Task description =
Answer these questions about the mailing-list exchange on LPI management.
1. In the quoted objection, what would the bitmap footprint become for a system with 32bit INTIDs?
2. On what date was the message that begins "Hi Marc" sent?
3. Assuming id_bits = 30, what base value is given for the last free-list entry?

Text under study =
[Start of section]
I think it is a good idea for compatibility. I accept your suggestion.
 

> The problem is that you now increase the footprint of the bitmap by a
> factor of 32:
> 
> - For a system with 16bit INTIDs, you go from 256 bytes to 8kB. That's
> bad, but OK, fine.
> 
> - For a system with 32bit INTIDs, you go from 16MB (which was already
> horrible) to 512MB. That's unacceptable.
> 
> At that point, using a simple bitmap doesn't work anymore, and we're
> better off switching to a free list of some sort that would keep the
> memory overhead to a minimum (and actually radically reduce the
> footprint even in the smallest configurations).
I will reconsider how to management LPI with small
memory overhead as possible as I can. 

By the way I will finish my patch in the next week.

Regards,
Lei Zhang
--
Lei Zhang  e-mail: zhang.lei at jp.fujitsu.com FUJITSU LIMITED

^ permalink raw reply	[flat|nested] 11+ messages in thread

* [PATCH]irqchip/irq-gic-v3:Avoid a waste of LPI resource
  2018-05-12  1:47           ` Zhang, Lei
@ 2018-05-18  9:49             ` Zhang, Lei
  2018-05-21  6:12               ` Zhang, Lei
  0 siblings, 1 reply; 11+ messages in thread
From: Zhang, Lei @ 2018-05-18  9:49 UTC (permalink / raw)
  To: linux-arm-kernel

Hi Marc

> -----Original Message-----
> From: linux-arm-kernel
> [mailto:linux-arm-kernel-bounces at lists.infradead.org] On Behalf Of Zhang,
> Lei
> Sent: Saturday, May 12, 2018 10:48 AM
> To: 'Marc Zyngier'; linux-arm-kernel at lists.infradead.org
> Subject: RE: [PATCH]irqchip/irq-gic-v3:Avoid a waste of LPI resource
 
> By the way I will finish my patch in the next week.

I rewrote the mechanism of lpis's management by using free list.
typedef struct lpi_mng {
       struct list_head lpi_list;
       int base;
       int len;
} lpi_mng_t;

When its_chunk_to_lpi is called, the entries of free list as below.
(Assumption id_bits = 30)
 base=8192, len=8192
 base=16384, len=16384
 base=32768, len=32768
 base=65536, len=65536
 base=131072, len=131072
 base=262144, len=262144
 base=524288, len=524288
 base=1048576, len=1048576
 base=2097152, len=2097152
 base=4194304, len=4194304
 base=8388608, len=8388608
 base=16777216, len=16777216
 base=33554432, len=33554432
 base=67108864, len=67108864
 base=134217728, len=134217728
 base=268435456, len=268435456
 base=536870912, len=536870912

When its_lpi_alloc_chunks is called, I split the free list until free list' length equal requested number of lpis.
[End of section]
Record set =
[Start of section]
Relaxed structures: In3GaAs4

In In3GaAs4, a fraction x of the As atoms was replaced by Sb. Every composition used one cell of 8 atoms with 4 of these sites, and the atoms and the lattice relaxed.

In3GaAs4 (Amm2), relaxed in optPBE-vdW (VASP):
{"group": "Amm2", "cell": {"a": 4.33, "b": 10.673, "c": 10.422}, "sites": [["As", "2b", 0.5, 0, 0.3075], ["As", "2b", 0.5, 0, 0.6786], ["As", "4d", 0, 0.1758, 0.0098], ["Ga", "2a", 0, 0, 0.1764], ["In", "2a", 0, 0, 0.8242], ["In", "4e", 0.5, 0.1795, 0.4969]]}

In3GaAs4 (Amm2), relaxed in WC (GPAW):
{"group": "Amm2", "cell": {"a": 4.239, "b": 10.46, "c": 10.226}, "sites": [["As", "2b", 0.5, 0, 0.3083], ["As", "2b", 0.5, 0, 0.6787], ["As", "4d", 0, 0.1762, 0.0093], ["Ga", "2a", 0, 0, 0.1764], ["In", "2a", 0, 0, 0.8243], ["In", "4e", 0.5, 0.1791, 0.4969]]}

In3GaAs4 (Amm2), relaxed in HISS+SOC (our DFT code):
{"group": "Amm2", "cell": {"a": 4.201, "b": 10.398, "c": 10.197}, "sites": [["As", "2b", 0.5, 0, 0.3076], ["As", "2b", 0.5, 0, 0.6789], ["As", "4d", 0, 0.1758, 0.0093], ["Ga", "2a", 0, 0, 0.1755], ["In", "2a", 0, 0, 0.8246], ["In", "4e", 0.5, 0.1787, 0.4973]]}

In3GaAs4 (Amm2), relaxed in LDA (CP2K):
{"group": "Amm2", "cell": {"a": 4.209, "b": 10.381, "c": 10.148}, "sites": [["As", "2b", 0.5, 0, 0.3076], ["As", "2b", 0.5, 0, 0.6782], ["As", "4d", 0, 0.1754, 0.0101], ["Ga", "2a", 0, 0, 0.1768], ["In", "2a", 0, 0, 0.8241], ["In", "4e", 0.5, 0.1795, 0.4965]]}

In3GaSbAs3 (Pm), relaxed in PBEsol (our DFT code):
{"group": "Pm", "cell": {"a": 6.881, "b": 4.328, "c": 7.425, "beta": 92.44}, "sites": [["As", "1a", 0.7604, 0, 0.1244], ["As", "1b", 0.2425, 0.5, 0.3639], ["As", "1b", 0.749, 0.5, 0.6137], ["Ga", "1a", 0.1071, 0, 0.2347], ["In", "1a", 0.8768, 0, 0.7795], ["In", "1b", 0.3844, 0.5, 0.7077], ["In", "1b", 0.6123, 0.5, 0.2686], ["Sb", "1a", 0.2676, 0, 0.9075]]}

In3GaSbAs3 (Pm), relaxed in r2SCAN (VASP):
{"group": "Pm", "cell": {"a": 7.157, "b": 4.328, "c": 7.555, "beta": 92.63}, "sites": [["As", "1a", 0.7873, 0, 0.1476], ["As", "1b", 0.2682, 0.5, 0.3431], ["As", "1b", 0.7228, 0.5, 0.6368], ["Ga", "1a", 0.1334, 0, 0.2184], ["In", "1a", 0.8504, 0, 0.796], ["In", "1b", 0.3624, 0.5, 0.692], ["In", "1b", 0.639, 0.5, 0.2866], ["Sb", "1a", 0.2365, 0, 0.8794]]}

In3GaSbAs3 (Pm), relaxed in HSE06 (our DFT code):
{"group": "Pm", "cell": {"a": 7.347, "b": 4.317, "c": 7.565, "beta": 92.39}, "sites": [["As", "1a", 0.8124, 0, 0.1692], ["As", "1b", 0.2932, 0.5, 0.3236], ["As", "1b", 0.6981, 0.5, 0.659], ["Ga", "1a", 0.1571, 0, 0.2012], ["In", "1a", 0.8276, 0, 0.8129], ["In", "1b", 0.3418, 0.5, 0.6761], ["In", "1b", 0.6628, 0.5, 0.3053], ["Sb", "1a", 0.2071, 0, 0.8526]]}

In3GaSbAs3 (Pm), relaxed in HISS+SOC (our DFT code):
{"group": "Pm", "cell": {"a": 7.312, "b": 4.283, "c": 7.498, "beta": 92.4}, "sites": [["As", "1a", 0.8154, 0, 0.1723], ["As", "1b", 0.296, 0.5, 0.3208], ["As", "1b", 0.6951, 0.5, 0.6621], ["Ga", "1a", 0.1601, 0, 0.1988], ["In", "1a", 0.8247, 0, 0.8154], ["In", "1b", 0.3395, 0.5, 0.6739], ["In", "1b", 0.6657, 0.5, 0.3078], ["Sb", "1a", 0.2035, 0, 0.8489]]}

In3GaSbAs3 (Pm), relaxed in LDA (CP2K):
{"group": "Pm", "cell": {"a": 6.831, "b": 4.299, "c": 7.367, "beta": 92.15}, "sites": [["As", "1a", 0.7608, 0, 0.1242], ["As", "1b", 0.2412, 0.5, 0.3663], ["As", "1b", 0.7507, 0.5, 0.6116], ["Ga", "1a", 0.1072, 0, 0.2357], ["In", "1a", 0.8769, 0, 0.7783], ["In", "1b", 0.3863, 0.5, 0.7092], ["In", "1b", 0.6108, 0.5, 0.2677], ["Sb", "1a", 0.2661, 0, 0.907]]}

In3GaSb2As2 (Amm2), relaxed in optPBE-vdW (VASP):
{"group": "Amm2", "cell": {"a": 4.5, "b": 10.787, "c": 11.071}, "sites": [["As", "4d", 0, 0.1741, 0.0093], ["Ga", "2a", 0, 0, 0.166], ["In", "2a", 0, 0, 0.8343], ["In", "4e", 0.5, 0.1882, 0.4971], ["Sb", "2b", 0.5, 0, 0.3047], ["Sb", "2b", 0.5, 0, 0.6821]]}

In3GaSb2As2 (Amm2), relaxed in WC (GPAW):
{"group": "Amm2", "cell": {"a": 4.394, "b": 10.574, "c": 10.838}, "sites": [["As", "4d", 0, 0.1745, 0.0089], ["Ga", "2a", 0, 0, 0.1663], ["In", "2a", 0, 0, 0.8345], ["In", "4e", 0.5, 0.1879, 0.4971], ["Sb", "2b", 0.5, 0, 0.3055], ["Sb", "2b", 0.5, 0, 0.6817]]}

In3GaSb2As2 (Amm2), relaxed in r2SCAN (VASP):
{"group": "Amm2", "cell": {"a": 4.415, "b": 10.623, "c": 10.88}, "sites": [["As", "4d", 0, 0.1747, 0.0095], ["Ga", "2a", 0, 0, 0.1646], ["In", "2a", 0, 0, 0.8355], ["In", "4e", 0.5, 0.1879, 0.4973], ["Sb", "2b", 0.5, 0, 0.304], ["Sb", "2b", 0.5, 0, 0.6825]]}

In3GaSb2As2 (Amm2), relaxed in HSE06 (our DFT code):
{"group": "Amm2", "cell": {"a": 4.403, "b": 10.629, "c": 10.864}, "sites": [["As", "4d", 0, 0.1742, 0.0088], ["Ga", "2a", 0, 0, 0.1652], ["In", "2a", 0, 0, 0.8346], ["In", "4e", 0.5, 0.188, 0.4977], ["Sb", "2b", 0.5, 0, 0.3053], ["Sb", "2b", 0.5, 0, 0.6818]]}

In3GaSb2As2 (Amm2), relaxed in HISS+SOC (our DFT code):
{"group": "Amm2", "cell": {"a": 4.37, "b": 10.546, "c": 10.787}, "sites": [["As", "4d", 0, 0.1744, 0.0087], ["Ga", "2a", 0, 0, 0.1652], ["In", "2a", 0, 0, 0.8346], ["In", "4e", 0.5, 0.1881, 0.4978], ["Sb", "2b", 0.5, 0, 0.3052], ["Sb", "2b", 0.5, 0, 0.682]]}

In3GaSb2As2 (Amm2), relaxed in LDA (CP2K):
{"group": "Amm2", "cell": {"a": 4.367, "b": 10.487, "c": 10.757}, "sites": [["As", "4d", 0, 0.1739, 0.0095], ["Ga", "2a", 0, 0, 0.1666], ["In", "2a", 0, 0, 0.834], ["In", "4e", 0.5, 0.1882, 0.4969], ["Sb", "2b", 0.5, 0, 0.305], ["Sb", "2b", 0.5, 0, 0.6816]]}

In3GaSb3As (Pm), relaxed in r2SCAN (VASP) (doubtful: this method may have relaxed the cell to another structure than the given one):
{"group": "Pm", "cell": {"a": 7.281, "b": 4.505, "c": 7.756, "beta": 90.04}, "sites": [["As", "1a", 0.7764, 0, 0.8647], ["Ga", "1a", 0.1086, 0, 0.7833], ["In", "1a", 0.873, 0, 0.2021], ["In", "1b", 0.3717, 0.5, 0.2859], ["In", "1b", 0.6304, 0.5, 0.7352], ["Sb", "1a", 0.2468, 0, 0.1078], ["Sb", "1b", 0.2467, 0.5, 0.6422], ["Sb", "1b", 0.7465, 0.5, 0.3787]]}

In3GaSb3As (Pm), relaxed in HSE06 (our DFT code):
{"group": "Pm", "cell": {"a": 7.678, "b": 4.476, "c": 7.795, "beta": 90.15}, "sites": [["As", "1a", 0.8253, 0, 0.823], ["Ga", "1a", 0.156, 0, 0.8166], ["In", "1a", 0.8281, 0, 0.1677], ["In", "1b", 0.3258, 0.5, 0.3223], ["In", "1b", 0.6815, 0.5, 0.6955], ["Sb", "1a", 0.1919, 0, 0.1585], ["Sb", "1b", 0.3006, 0.5, 0.6877], ["Sb", "1b", 0.6908, 0.5, 0.3288]]}

In3GaSb3As (Pm), relaxed in HISS+SOC (our DFT code):
{"group": "Pm", "cell": {"a": 7.618, "b": 4.442, "c": 7.749, "beta": 90.16}, "sites": [["As", "1a", 0.8227, 0, 0.8254], ["Ga", "1a", 0.1535, 0, 0.8147], ["In", "1a", 0.8307, 0, 0.1699], ["In", "1b", 0.3283, 0.5, 0.3199], ["In", "1b", 0.6789, 0.5, 0.6979], ["Sb", "1a", 0.1947, 0, 0.1558], ["Sb", "1b", 0.2976, 0.5, 0.6849], ["Sb", "1b", 0.6936, 0.5, 0.3315]]}

In3GaSb4 (Amm2), relaxed in PBEsol (our DFT code):
{"group": "Amm2", "cell": {"a": 4.548, "b": 11.222, "c": 10.973}, "sites": [["Ga", "2a", 0, 0, 0.1757], ["In", "2a", 0, 0, 0.8253], ["In", "4e", 0.5, 0.1779, 0.497], ["Sb", "2b", 0.5, 0, 0.3083], ["Sb", "2b", 0.5, 0, 0.6794], ["Sb", "4d", 0, 0.1767, 0.0087]]}

In3GaSb4 (Amm2), relaxed in optPBE-vdW (VASP):
{"group": "Amm2", "cell": {"a": 4.655, "b": 11.457, "c": 11.195}, "sites": [["Ga", "2a", 0, 0, 0.1755], ["In", "2a", 0, 0, 0.8251], ["In", "4e", 0.5, 0.1781, 0.4972], ["Sb", "2b", 0.5, 0, 0.3082], ["Sb", "2b", 0.5, 0, 0.6797], ["Sb", "4d", 0, 0.1771, 0.0085]]}

In3GaSb4 (Amm2), relaxed in WC (GPAW):
{"group": "Amm2", "cell": {"a": 4.541, "b": 11.202, "c": 10.956}, "sites": [["Ga", "2a", 0, 0, 0.1757], ["In", "2a", 0, 0, 0.8253], ["In", "4e", 0.5, 0.1779, 0.4971], ["Sb", "2b", 0.5, 0, 0.3086], ["Sb", "2b", 0.5, 0, 0.6795], ["Sb", "4d", 0, 0.177, 0.0084]]}

In3GaSb4 (Amm2), relaxed in r2SCAN (VASP):
{"group": "Amm2", "cell": {"a": 4.57, "b": 11.276, "c": 11.035}, "sites": [["Ga", "2a", 0, 0, 0.175], ["In", "2a", 0, 0, 0.8257], ["In", "4e", 0.5, 0.1775, 0.4972], ["Sb", "2b", 0.5, 0, 0.3076], ["Sb", "2b", 0.5, 0, 0.6801], ["Sb", "4d", 0, 0.1773, 0.0086]]}

In3GaSb4 (Amm2), relaxed in HSE06 (our DFT code):
{"group": "Amm2", "cell": {"a": 4.545, "b": 11.246, "c": 11.057}, "sites": [["Ga", "2a", 0, 0, 0.175], ["In", "2a", 0, 0, 0.8253], ["In", "4e", 0.5, 0.1774, 0.4976], ["Sb", "2b", 0.5, 0, 0.3088], ["Sb", "2b", 0.5, 0, 0.6795], ["Sb", "4d", 0, 0.1765, 0.0081]]}

In3GaSb4 (Amm2), relaxed in HISS+SOC (our DFT code):
{"group": "Amm2", "cell": {"a": 4.512, "b": 11.165, "c": 10.982}, "sites": [["Ga", "2a", 0, 0, 0.175], ["In", "2a", 0, 0, 0.8253], ["In", "4e", 0.5, 0.1774, 0.4977], ["Sb", "2b", 0.5, 0, 0.3088], ["Sb", "2b", 0.5, 0, 0.6796], ["Sb", "4d", 0, 0.1766, 0.008]]}

In3GaSb4 (Amm2), relaxed in LDA (CP2K):
{"group": "Amm2", "cell": {"a": 4.512, "b": 11.119, "c": 10.874}, "sites": [["Ga", "2a", 0, 0, 0.176], ["In", "2a", 0, 0, 0.825], ["In", "4e", 0.5, 0.1781, 0.497], ["Sb", "2b", 0.5, 0, 0.3084], ["Sb", "2b", 0.5, 0, 0.6794], ["Sb", "4d", 0, 0.1768, 0.0087]]}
[End of section]
Expected output =
1. 512MB.
2. 2018-05-18.
3. 536870912.